I’m not big on the traditional “rules” around when and how to write so I ignore those. I have come up with my own general guidelines for writing letters. A bit ago a friend asked me about how writing letters worked and this is my attempt to respond. (Sorry it took me so long. I was thinking about it.)
We live in a time and a place where there are thousands of things competing for your attention. Being on the computer at all is an exercise in distraction.
Why: Why bother writing letters? It’s a pain in the hand. Mostly it is because the thrill of getting a personal letter doesn’t go away. Everyone is used to post-mail being bills and horrible advertisements. Getting an honest-to-goodness letter feels thrilling and exciting. Someone cared enough about you to write a letter. It is like a tiny little micro-gift of love and attention.
When: When do you write them? I don’t believe in hard and fast rules. We have too many things competing for our attention. I think that it is good to look at your calendar and spot areas where you have a good solid two hours. You don’t need to use all that time, but futzing with addressing an envelope, finding a stamp, etc adds at least half an hour. You want more than an hour because when you sit down you need to organize your thoughts a bit. Do you have to write a letter when someone gets married? When they lose a job?

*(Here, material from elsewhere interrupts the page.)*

Computed values

Formula & Symmetry & Theory & Result \\
\hline
SrLiC$_3$O$_3$N$_3$ & No. 15 & r2SCAN & mean force-constant self-term for Li 75 N/m; mean force-constant self-term for Sr 93 N/m; mean force-constant self-term for C 856 N/m; mean force-constant self-term for O 389 N/m; mean force-constant self-term for N 598 N/m \\
orthorhombic W$_3$Sc$_2$O$_{12}$ & - & r2SCAN & mean force-constant self-term for Sc 237 N/m; mean force-constant self-term for W 1094 N/m; mean force-constant self-term for O 286 N/m \\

Write a letter when you want to let someone know that you have been thinking about them. That’s really the only when.
Who: Who should you write letters to? Anyone! Older people appreciate it the most. If you know someone over 60, chances are they would appreciate a letter. It is a throw back to their childhood when communication was that way or no way. (Yes they had phones… but they were *expensive*.)

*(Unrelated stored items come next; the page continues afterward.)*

DFT results

RbYPuBr6 [P-31c] by r2SCAN+rVV10 shifted to the HSE06 gap -> refractive index for 589 nm light polarised normal to the c axis 1.31, refractive index along the c axis at 589 nm 1.78
TaF5 [Cc] by r2SCAN+rVV10 shifted to the HSE06 gap -> refractive index along the c axis at 589 nm 1.54, refractive index n along [010] at λ = 589 nm 1.61, refractive index at 589 nm normal to the bc plane 1.63
CsTl2ZnBr5 [I4/mcm] by r2SCAN shifted to the HSE06 gap + spin-orbit coupling -> refractive index for 589 nm light polarised normal to the c axis 2.15, refractive index along the c axis at 589 nm 2.09
Cs2CeSe2Cl2 [I4/mmm] by r2SCAN+rVV10 shifted to the HSE06 gap -> refractive index for 589 nm light polarised normal to the c axis 2.60, refractive index along the c axis at 589 nm 1.96
C15H17Cl2NO [Cc] by r2SCAN+rVV10 shifted to the HSE06 gap -> refractive index n along [010] at λ = 589 nm 1.70, refractive index at 589 nm at 16° to the c axis 1.73, 589 nm refractive index along an indicatrix axis inclined at 14° to a 1.79
SrAg2GeSe2S2 [C2] by r2SCAN shifted to the HSE06 gap -> refractive index at 589 nm normal to the bc plane 2.58, refractive index n along [010] at λ = 589 nm 2.83, refractive index along the c axis at 589 nm 2.86
Ca7CrN6 [Pbcn] by r2SCAN shifted to the HSE06 gap -> RI at 589 nm (along a) 2.72, refractive index n along [010] at λ = 589 nm 3.58, refractive index along the c axis at 589 nm 2.72
BiCr3(BO3)4 [R32] by r2SCAN+U shifted to the HSE06 gap -> refractive index for 589 nm light polarised normal to the c axis 2.07, refractive index along the c axis at 589 nm 1.98
CaZrO3 [Pbam] by r2SCAN shifted to the HSE06 gap -> RI at 589 nm (along a) 2.01, refractive index n along [010] at λ = 589 nm 2.03, refractive index along the c axis at 589 nm 2.02 [observed: CaZrO3 (orthorhombic perovskite, Pnma): refractive index 2.06 (at 589 nm, greatest principal value)]
(O2)BiF6 [P-1] by r2SCAN+rVV10 shifted to the HSE06 gap -> real part of the refractive index at 589 nm with the electric field 33° off the b axis 1.60, 589 nm refractive index along an indicatrix axis inclined at 38° to a 1.81, refractive index at 589 nm at 44° to the c axis 2.04
ZrSe3 [P2_1/m] by r2SCAN+rVV10 shifted to the HSE06 gap -> n(589 nm, E ⊥ ab) 3.20, refractive index n along [010] at λ = 589 nm 4.02, RI at 589 nm (along a) 4.06
SrAgBrCl2 [P2_1/m] by r2SCAN+rVV10 shifted to the HSE06 gap -> 589 nm refractive index along an indicatrix axis inclined at 20° to a 1.76, refractive index at 589 nm at 20° to the c axis 1.81, refractive index n along [010] at λ = 589 nm 1.84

Kids love letters. Kids will save them and think of you throughout their childhood. Kids will know that you are an adult who cared enough to notice them. They remember.
Your friends will feel special and loved. An email is nice, but letters are so much nicer.
And I despise handwriting. I think that writing letters is torture. But it makes other people so happy. Writing someone a letter is a way of consciously demonstrating that they are important in your life. Sometimes there isn’t another way of doing so. Sometimes you don’t have the spoons to pay as much physical attention to someone as you wish you could.
But they can get a letter in their home. They can feel loved and seen and cared for. And it doesn’t take that many spoons.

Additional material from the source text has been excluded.